The Student Finances Survey found that 49.1 percent of international students report feeling worried about their finances, a figure only slightly lower than domestic student numbers (59.5 percent).
One international student said: “To make my way to this study, I actually have limited myself a lot, in terms of living standard, since I am on my family’s support…I am worried about my diet because I’ve been eating poorly. However, that’s the only expense I can cut down flexibly and easily, compared to public transport or textbook cost.”
Food deprivation affects up to 13.9 percent of international undergraduate students, who claimed to regularly go without food and other necessities due to financial restraints. It’s not much better than the 14.8 percent of full-time domestic undergraduates reporting the same thing.

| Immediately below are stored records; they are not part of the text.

DFT results

Calculations on SrCd(TeO3)2 (P1) with DD-r2SCANH with spin-orbit coupling yield a bandgap difference (lowest direct − fundamental, DD-r2SCANH) of 0.14 eV. Calculations on scheelite-type LiBiF4 with DD-r2SCANH with spin-orbit coupling yield a bandgap difference (lowest direct − fundamental, DD-r2SCANH) of 0.27 eV. With DD-r2SCANH with spin-orbit coupling, we obtain for NaLiZnO2 (P3m1) a bandgap difference (lowest direct − fundamental, DD-r2SCANH) of 0.00 eV. With DD-r2SCANH with spin-orbit coupling, we obtain for PbZn(SCN)4 (C2) a bandgap difference (lowest direct − fundamental, DD-r2SCANH) of 0.03 eV. With DD-r2SCANH with spin-orbit coupling, we obtain for γ-TeO2 (P2_12_12_1) a bandgap difference (lowest direct − fundamental, DD-r2SCANH) of 0.22 eV. Calculations on Li2Al2SiS6 (Fdd2) with DD-r2SCANH yield a bandgap difference (lowest direct − fundamental, DD-r2SCANH) of 0.21 eV. With DD-r2SCANH with spin-orbit coupling, we obtain for TlBe2(BO3)F2 (R32) a bandgap difference (lowest direct − fundamental, DD-r2SCANH) of 0.94 eV. With DD-r2SCANH with spin-orbit coupling, we obtain for BaO (F-43m) a bandgap difference (lowest direct − fundamental, DD-r2SCANH) of 1.36 eV. With DD-r2SCANH with spin-orbit coupling, we obtain for RbZn2AsTe (I4mm) a bandgap difference (lowest direct − fundamental, DD-r2SCANH) of 0.05 eV. Calculations on Tl4Sn2SiO3(PO4)2 (P21) with DD-r2SCANH with spin-orbit coupling yield a bandgap difference (lowest direct − fundamental, DD-r2SCANH) of 0.02 eV. Calculations on LiAlW2N4 (P-3m1) with DD-r2SCANH with spin-orbit coupling yield a bandgap difference (lowest direct − fundamental, DD-r2SCANH) of 0.33 eV. With DD-r2SCANH with spin-orbit coupling, we obtain for HgZn(SCN)4 (I-4) a bandgap difference (lowest direct − fundamental, DD-r2SCANH) of 0.32 eV. With DD-r2SCANH, we obtain for lithium niobate-type MgTiO3 a bandgap difference (lowest direct − fundamental, DD-r2SCANH) of 0.20 eV. With DD-r2SCANH with spin-orbit coupling, we obtain for SnGeF4 (P2_1) a bandgap difference (lowest direct − fundamental, DD-r2SCANH) of 0.52 eV. Calculations on NaBF4 (I4_1/a) with DD-r2SCANH yield a bandgap difference (lowest direct − fundamental, DD-r2SCANH) of 0.12 eV. With DD-r2SCANH with spin-orbit coupling, we obtain for ZnGa3TiN5 (C222_1) a bandgap difference (lowest direct − fundamental, DD-r2SCANH) of 0.08 eV. With DD-r2SCANH with spin-orbit coupling, we obtain for Cs2BrCl5 (P2_1/m) a bandgap difference (lowest direct − fundamental, DD-r2SCANH) of 0.03 eV. Calculations on tetragonal GeS2 (I-42d) with DD-r2SCANH with spin-orbit coupling yield a bandgap difference (lowest direct − fundamental, DD-r2SCANH) of 0.33 eV. With DD-r2SCANH with spin-orbit coupling, we obtain for Rb2BaCeO4 (C2/m) a bandgap difference (lowest direct − fundamental, DD-r2SCANH) of 0.12 eV. Calculations on MgCd4Se5 (I-4) with DD-r2SCANH with spin-orbit coupling yield a bandgap difference (lowest direct − fundamental, DD-r2SCANH) of 0.00 eV. With DD-r2SCANH, we obtain for NaBe4P3 (R-3m) a bandgap difference (lowest direct − fundamental, DD-r2SCANH) of 1.37 eV. Calculations on Sr2H3I (P-3m1) with DD-r2SCANH with spin-orbit coupling yield a bandgap difference (lowest direct − fundamental, DD-r2SCANH) of 0.63 eV. With DD-r2SCANH with spin-orbit coupling, we obtain for KNbSe2 (P6_3/mmc) a bandgap difference (lowest direct − fundamental, DD-r2SCANH) of 0.19 eV. Calculations on Ba3Ti3O6(BO3)2 (P31m) with DD-r2SCANH with spin-orbit coupling yield a bandgap difference (lowest direct − fundamental, DD-r2SCANH) of 0.46 eV.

Calculated properties

zincblende GeSi [F4̄3m, No. 216], Pt at the Si position by DD-RSH-CAM → Pt–Ge nearest-neighbour bond length for charge +1 2.43 Å, off-center displacement of Pt (charge state +1) 0.03 Å, Pt–Ge nearest-neighbour bond length for charge 0 2.37 Å, off-center displacement of Pt (charge state 0) 0.21 Å, Pt–Ge nearest-neighbour bond length for charge -1 2.37 Å, off-center displacement of Pt (charge state -1) 0.19 Å
diamond-cubic Ge [Fd-3m], Pt on Ge's site by r2SCAN → Pt–Ge nearest-neighbour bond length for charge 0 2.37 Å, off-center displacement of Pt (charge state 0) 0.17 Å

Computed values

ordered AlSb0.4As0.6 [Cm] by r²SCAN => Sb-site bond length averaged over the 4 nearest neighbours 2.641 Å
OsRuSb4 [P2/m] by r²SCAN => Sb-site bond length averaged over the 4 nearest neighbours 2.717 Å
Al4NPSb2 [Pm] by r²SCAN => Sb-site bond length averaged over the 4 nearest neighbours 2.651 Å
Hg2Ge2P3Sb [C2] by PBEsol => Sb-site bond length averaged over the 4 nearest neighbours 2.679 Å
AlInGa2Sb3As [Cm] by HSE06 => Sb-site bond length averaged over the 4 nearest neighbours 2.698 Å
In2Al2N3Sb [Cm] by r²SCAN => Sb-site bond length averaged over the 4 nearest neighbours 2.617 Å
DFT results

r2SCAN shifted to the HSE06 gap run on RbPbClF2 in Cmcm finished: long-wavelength refractive index = 1.73, high-frequency dielectric constant = 2.98, 589 nm refractive index = 1.76, long-wavelength Δn = 0.025, refractive-index anisotropy at 589 nm = 0.026, Abbe's number = 34
r2SCAN+U shifted to the HSE06 gap run on Zn2Ta2VO8 in C2/c finished: long-wavelength refractive index = 2.16, high-frequency dielectric constant = 4.68, 589 nm refractive index = 2.31, long-wavelength Δn = 0.009, refractive-index anisotropy at 589 nm = 0.046, direct-transition absorption onset at α = 1 × 10⁴ cm⁻¹ = 2.38 eV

But things are slightly better among other degree levels. Only 10.8 percent of international postgraduate coursework students reported regular food deprivation.

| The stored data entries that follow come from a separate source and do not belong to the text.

DFT results

Cs$_3$OI (P6$_3$/mmc)
functional: DFT (PBE)
remark: doubtful
orientationally averaged effective hole mass (harmonic average): 2.885 m0

NbAg$_3$Te$_2$S$_2$ (Cmm2)
functional: DFT (PBEsol)
orientationally averaged effective hole mass (harmonic average): 0.457 m0
modulus of rigidity (Hill average): 14.12 GPa
Hill Young's modulus E$_H$: 36.31 GPa
highest Gamma-point phonon wavenumber of the calculated cell: 388.7 cm^-1
Poisson's ratio (Voigt–Reuss–Hill average): 0.286
longitudinal wave velocity of the polycrystalline aggregate: 2.954 km s⁻¹

Ge2TeSe (Pmc21), sheet, 1 layer
functional: rev-vdW-DF2
orientationally averaged effective hole mass (harmonic average): 0.218 m0

TaY$_2$LaO$_7$ (Cmcm)
functional: r2SCAN meta-GGA
orientationally averaged effective hole mass (harmonic average): 1.954 m0

Sn$_2$ZnCdO$_6$ (R3)
functional: DFT (PBE)
orientationally averaged effective hole mass (harmonic average): 2.589 m0
modulus of rigidity (Hill average): 35.65 GPa
Hill Young's modulus E$_H$: 97.71 GPa
single-crystal elastic constant C11: 246.9 GPa
single-crystal elastic constant C12: 121.9 GPa
single-crystal elastic constant C13: 71.00 GPa

B$_2$O$_3$ (R-3c), sheet, 3-layer stack
functional: rev-vdW-DF2
orientationally averaged effective hole mass (harmonic average): 1.274 m0

HfTeO5 (Pnma)
functional: DFT (PBE)
remark: doubtful
orientationally averaged effective hole mass (harmonic average): 2.003 m0

CdMg$_5$Se$_4$S$_2$ (Cm)
functional: DFT (PBEsol)
orientationally averaged effective hole mass (harmonic average): 0.563 m0
mixing energy relative to Cd$_3$Se$_2$S and Mg$_3$Se$_2$S in the Cmc21 structure: 4.382 meV atom⁻¹

InSbSeTe$_2$ (R3m), sheet, 3-layer stack
functional: revPBE+D3(BJ)
remark: doubtful: the gap is so narrow that the bands may be inverted
orientationally averaged effective hole mass (harmonic average): 0.742 m0

24H-CdI2 (P3m1), sheet, 2 layers
functional: PBE+D3(BJ)
orientationally averaged effective hole mass (harmonic average): 0.631 m0

Al3P2As (P3m1)
functional: PBE+D3(BJ)
orientationally averaged effective hole mass (harmonic average): 0.316 m0

3R-MoSSe (R3m), sheet, 2-layer stack
functional: r2SCAN meta-GGA
orientationally averaged effective hole mass (harmonic average): 1.001 m0

Zn$_2$Ge$_2$As$_3$P (C2)
functional: DFT (PBE)
remark: doubtful: the gap is so narrow that the bands may be inverted
orientationally averaged effective hole mass (harmonic average): 0.053 m0

CdMg3Se2Te2 (Cmm2)
functional: PBE+D3(BJ)
orientationally averaged effective hole mass (harmonic average): 0.326 m0

BiInSe3 (C2/m)
functional: r2SCAN+D3(BJ)
remark: doubtful
orientationally averaged effective hole mass (harmonic average): 0.774 m0

GaIn$_2$AsP$_2$ (Cc)
functional: r2SCAN meta-GGA
orientationally averaged effective hole mass (harmonic average): 0.161 m0
mixing energy relative to Ga$_3$AsP$_2$ and In$_3$AsP$_2$ in the Cc structure: 12.66 meV atom⁻¹

rhombohedral GeTe
functional: DFT (PBEsol)
orientationally averaged effective hole mass (harmonic average): 0.123 m0
expt.: hole mass 0.3 m_e (2e+20 carriers per cm³, density-of-states)

Ga$_2$InAl$_5$Te$_3$Se$_5$ (Pm)
functional: PBE+D3(BJ)
orientationally averaged effective hole mass (harmonic average): 0.288 m0
mixing energy relative to In$_6$Ga$_2$Te$_3$Se$_5$ and Al$_6$Ga$_2$Te$_3$Se$_5$ in the Pm structure: -3.825 meV atom⁻¹

ZrHf$_3$N$_4$Cl$_4$ (Cm)
functional: optB88-vdW
orientationally averaged effective hole mass (harmonic average): 0.982 m0

orthorhombic GeS, sheet, 1-layer-thick film
functional: DFT-LDA
remark: doubtful
orientationally averaged effective hole mass (harmonic average): 0.769 m0

YGaAlN3 (P21)
functional: DFT (PBEsol)
orientationally averaged effective hole mass (harmonic average): 1.347 m0
modulus of rigidity (Hill average): 66.33 GPa
Hill Young's modulus E$_H$: 175.6 GPa
Poisson's ratio (Voigt–Reuss–Hill average): 0.323
longitudinal wave velocity of the polycrystalline aggregate: 7.164 km s⁻¹
shear sound speed (polycrystalline): 3.660 km s⁻¹

ordered TlSe$_{0.5}$S$_{0.5}$ (Ima2)
functional: r2SCAN meta-GGA
orientationally averaged effective hole mass (harmonic average): 0.517 m0
mixing energy relative to TlSe and TlS in the I4/mcm structure: 4.081 meV atom⁻¹

TiSnGe4Si2O16 (Pmm2)
functional: SCAN
orientationally averaged effective hole mass (harmonic average): 1.392 m0

ordered GaP$_{0.4}$As$_{0.6}$ (Imm2)
functional: GLLB-SC
orientationally averaged effective hole mass (harmonic average): 0.168 m0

Shocking! 15 per cent of uni students regularly go without food or necessities because they just can’t afford it. @uniaus new report shows the financial situation of uni students. https://t.co/vw2aD0HolR #Studentfinancessurvey pic.twitter.com/IACL7eB38E
— Universities Aust. (@uniaus) August 13, 2018
For the purpose of this survey, 6,800 international students took part, making up 20 percent of the total participants. Another 10,000 domestic non-Indigenous and 1,300 domestic Indigenous completed the survey.
This international student group includes those currently studying in Australia who had been issued a student visa, but excludes New Zealand citizens, humanitarian visa holders, and Australian permanent residents.
Candidates were predominantly female, (55 percent), aged 20-24 (51 percent) and studying Management and Commerce students (22 per cent).
The survey findings also reveal an international student cohort more likely to experience a shortfall between estimated income and estimated expenses when compared with domestic students in 2017.
Nearly half (49.5 percent) of international undergraduates are in paid employment, a figure considerably lower than the more than four in five domestic students reporting themselves in paid employment.
Working while studying can be a tough balance, affecting both domestic and international students alike. But undergraduate international students are less likely to report regularly missing classes due to employment obligations or that it adversely impacts their academic performance, compared to domestic counterparts.
According to The PIE News, Universities Australia chief executive said: “International students face a range of challenges that can be made more acute by the fact that they are far from home.”
“But international students can also access the full range of comprehensive and targeted support services available to all university students, including housing, counselling, health and other programs. These services help international students settle into Australia, as well as set them up for success in their studies and ensure their safety and wellbeing.”